Section 1382, we further conclude, applies during an open house. Of course, Congress in 1909 very likely gave little thought to open houses on military bases. The pertinent question, however, is whether 1382 applies to a base that is open to the general public. The language of the statute does not limit 1382 to military bases where access is restricted. Moreover, the legislative intent to punish panderers and others who repeatedly enter military facilities suggests that Congress was concerned with bases that are to some extent open to nonmilitary personnel. Finally, limiting the prohibition on reentry to closed military bases would make the second paragraph of 1382 almost superfluous, because the [472 U.S. 675, 683] first paragraph of the statute already makes it unlawful for a person to go upon a military installation "for any purpose prohibited by law or lawful regulation." 18 U.S.C. 1382. Cf. Heckler v. Chaney, 470 U.S. 821, 829 (1985) (noting common-sense principle that a statute is to be read to give effect to each of its clauses).
The final statutory argument advanced by respondent is that he did not violate 1382 because he did not subjectively believe that his attendance at the open house was contrary to a valid order barring reentry. This argument misperceives the knowledge required for a violation of the statute. Cf. United States v. Parrilla Bonilla, 648 F.2d 1373, 1377 (CA1 1981) (specific intent to violate particular regulation not required for violation of first paragraph of 1382). The second paragraph of 1382 does not contain the word "knowingly" or otherwise refer to the defendant's state of mind, and there is no requirement that the Government prove improper motive or intent. Holdridge v. United States, 282 F.2d 302, 310-311 (CA8 1960). Respondent does not dispute that he received the bar letter in 1972 and deliberately and knowingly reentered the base to which the letter applied. Nothing in the language of 1382 or in previous judicial decisions supports the rather remarkable proposition that merely because respondent thought the bar order was no longer effective, he was thereby immunized from prosecution. Cf. United States v. International Minerals & Chemical Corp., 402 U.S. 558, 563 (1971).

Work to complete =>
According to the extract above, in what year did the respondent get the bar letter?

Collected material =>
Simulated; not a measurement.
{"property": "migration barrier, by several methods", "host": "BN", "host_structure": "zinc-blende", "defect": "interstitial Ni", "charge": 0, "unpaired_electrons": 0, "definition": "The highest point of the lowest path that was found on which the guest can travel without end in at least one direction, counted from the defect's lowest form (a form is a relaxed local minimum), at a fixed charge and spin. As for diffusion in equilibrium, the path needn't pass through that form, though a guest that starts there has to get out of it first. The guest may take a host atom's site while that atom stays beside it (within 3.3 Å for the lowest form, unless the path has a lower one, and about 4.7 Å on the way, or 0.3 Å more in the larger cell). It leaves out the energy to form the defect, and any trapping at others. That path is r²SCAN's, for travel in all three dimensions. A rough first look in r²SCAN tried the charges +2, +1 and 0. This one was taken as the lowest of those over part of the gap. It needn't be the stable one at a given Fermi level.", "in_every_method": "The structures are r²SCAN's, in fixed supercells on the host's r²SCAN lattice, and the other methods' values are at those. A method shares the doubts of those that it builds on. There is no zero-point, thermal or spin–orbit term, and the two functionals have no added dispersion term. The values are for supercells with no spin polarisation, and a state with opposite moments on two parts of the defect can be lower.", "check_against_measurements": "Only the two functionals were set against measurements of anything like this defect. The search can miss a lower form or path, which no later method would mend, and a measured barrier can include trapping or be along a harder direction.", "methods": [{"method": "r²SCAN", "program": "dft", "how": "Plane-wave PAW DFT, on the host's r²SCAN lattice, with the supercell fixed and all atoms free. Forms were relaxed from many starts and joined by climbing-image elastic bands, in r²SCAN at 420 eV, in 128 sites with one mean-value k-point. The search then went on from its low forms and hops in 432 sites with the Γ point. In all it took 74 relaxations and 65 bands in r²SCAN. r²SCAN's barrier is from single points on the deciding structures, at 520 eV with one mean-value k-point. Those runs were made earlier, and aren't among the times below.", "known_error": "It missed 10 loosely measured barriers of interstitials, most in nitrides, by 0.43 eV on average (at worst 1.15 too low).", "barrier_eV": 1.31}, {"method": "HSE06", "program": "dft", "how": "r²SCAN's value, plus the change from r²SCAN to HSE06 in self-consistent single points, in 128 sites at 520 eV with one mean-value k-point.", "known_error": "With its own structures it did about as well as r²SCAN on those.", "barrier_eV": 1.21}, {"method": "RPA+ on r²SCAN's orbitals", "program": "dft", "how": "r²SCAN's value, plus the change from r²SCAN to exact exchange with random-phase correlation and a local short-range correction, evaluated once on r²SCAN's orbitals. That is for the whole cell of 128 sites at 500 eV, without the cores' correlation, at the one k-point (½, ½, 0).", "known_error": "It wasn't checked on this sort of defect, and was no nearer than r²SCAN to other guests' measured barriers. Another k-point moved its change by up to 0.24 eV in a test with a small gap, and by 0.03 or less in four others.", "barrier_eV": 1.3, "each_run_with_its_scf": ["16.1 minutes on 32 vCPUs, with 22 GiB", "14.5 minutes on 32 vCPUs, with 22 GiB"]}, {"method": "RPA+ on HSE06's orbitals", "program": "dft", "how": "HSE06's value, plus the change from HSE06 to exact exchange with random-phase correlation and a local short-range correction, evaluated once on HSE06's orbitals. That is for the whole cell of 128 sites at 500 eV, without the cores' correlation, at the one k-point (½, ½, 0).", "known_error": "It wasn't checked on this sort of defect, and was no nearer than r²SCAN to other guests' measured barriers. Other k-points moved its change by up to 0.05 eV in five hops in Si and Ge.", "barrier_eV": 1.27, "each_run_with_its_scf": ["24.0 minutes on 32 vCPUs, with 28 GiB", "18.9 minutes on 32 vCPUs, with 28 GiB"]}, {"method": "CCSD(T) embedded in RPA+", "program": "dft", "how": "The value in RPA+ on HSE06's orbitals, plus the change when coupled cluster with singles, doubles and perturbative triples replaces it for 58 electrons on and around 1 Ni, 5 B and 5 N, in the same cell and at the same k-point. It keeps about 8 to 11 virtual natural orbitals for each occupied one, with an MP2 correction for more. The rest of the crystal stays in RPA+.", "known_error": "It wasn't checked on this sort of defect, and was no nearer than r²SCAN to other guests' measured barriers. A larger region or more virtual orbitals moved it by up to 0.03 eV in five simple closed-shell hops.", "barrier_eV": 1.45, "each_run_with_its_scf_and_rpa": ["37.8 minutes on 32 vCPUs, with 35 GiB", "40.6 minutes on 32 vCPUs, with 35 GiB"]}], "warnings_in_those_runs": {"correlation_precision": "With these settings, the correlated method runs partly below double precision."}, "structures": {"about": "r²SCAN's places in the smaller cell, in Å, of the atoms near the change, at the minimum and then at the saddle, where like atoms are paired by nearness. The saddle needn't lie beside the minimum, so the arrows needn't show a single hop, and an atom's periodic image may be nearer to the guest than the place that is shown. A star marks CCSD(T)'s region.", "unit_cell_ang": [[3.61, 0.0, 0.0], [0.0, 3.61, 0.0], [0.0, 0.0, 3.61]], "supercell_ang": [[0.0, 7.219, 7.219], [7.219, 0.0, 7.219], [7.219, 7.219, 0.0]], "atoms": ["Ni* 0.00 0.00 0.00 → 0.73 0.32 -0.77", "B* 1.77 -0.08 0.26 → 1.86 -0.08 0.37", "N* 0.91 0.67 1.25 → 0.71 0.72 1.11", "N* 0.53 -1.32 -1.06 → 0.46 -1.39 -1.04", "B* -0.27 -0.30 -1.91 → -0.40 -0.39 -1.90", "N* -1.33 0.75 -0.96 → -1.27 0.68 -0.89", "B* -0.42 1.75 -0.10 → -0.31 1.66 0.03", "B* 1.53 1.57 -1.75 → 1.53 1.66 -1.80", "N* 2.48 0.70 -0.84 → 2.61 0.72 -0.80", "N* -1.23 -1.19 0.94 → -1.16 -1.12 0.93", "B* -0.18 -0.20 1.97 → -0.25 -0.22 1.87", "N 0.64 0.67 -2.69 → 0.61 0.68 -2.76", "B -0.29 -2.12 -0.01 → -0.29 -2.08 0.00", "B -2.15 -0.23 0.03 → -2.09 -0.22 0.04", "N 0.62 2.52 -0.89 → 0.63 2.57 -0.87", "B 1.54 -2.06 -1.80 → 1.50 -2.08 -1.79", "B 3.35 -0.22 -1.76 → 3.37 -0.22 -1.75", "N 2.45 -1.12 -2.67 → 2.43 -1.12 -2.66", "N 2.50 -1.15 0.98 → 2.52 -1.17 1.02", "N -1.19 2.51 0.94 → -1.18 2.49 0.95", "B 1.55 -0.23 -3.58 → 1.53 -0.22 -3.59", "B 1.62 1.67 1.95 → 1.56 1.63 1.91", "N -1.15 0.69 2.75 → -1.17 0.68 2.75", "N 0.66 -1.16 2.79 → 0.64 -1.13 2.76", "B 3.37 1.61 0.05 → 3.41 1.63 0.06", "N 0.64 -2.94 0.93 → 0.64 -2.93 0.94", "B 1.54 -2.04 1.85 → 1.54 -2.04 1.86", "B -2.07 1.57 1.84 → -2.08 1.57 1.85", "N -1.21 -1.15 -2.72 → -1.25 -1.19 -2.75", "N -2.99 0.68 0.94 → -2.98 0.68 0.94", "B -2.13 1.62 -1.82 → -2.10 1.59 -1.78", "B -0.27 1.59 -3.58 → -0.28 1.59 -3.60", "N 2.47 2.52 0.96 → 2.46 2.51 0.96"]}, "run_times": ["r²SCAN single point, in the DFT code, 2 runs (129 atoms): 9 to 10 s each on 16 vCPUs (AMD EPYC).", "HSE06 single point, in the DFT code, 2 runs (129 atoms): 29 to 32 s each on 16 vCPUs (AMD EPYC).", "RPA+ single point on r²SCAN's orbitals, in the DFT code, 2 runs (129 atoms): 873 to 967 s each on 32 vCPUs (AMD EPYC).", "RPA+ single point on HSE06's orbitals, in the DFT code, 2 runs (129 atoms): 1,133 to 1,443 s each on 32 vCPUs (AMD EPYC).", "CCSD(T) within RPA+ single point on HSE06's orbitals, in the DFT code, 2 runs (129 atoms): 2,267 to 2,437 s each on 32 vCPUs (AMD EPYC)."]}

Answer space =>
In 1972.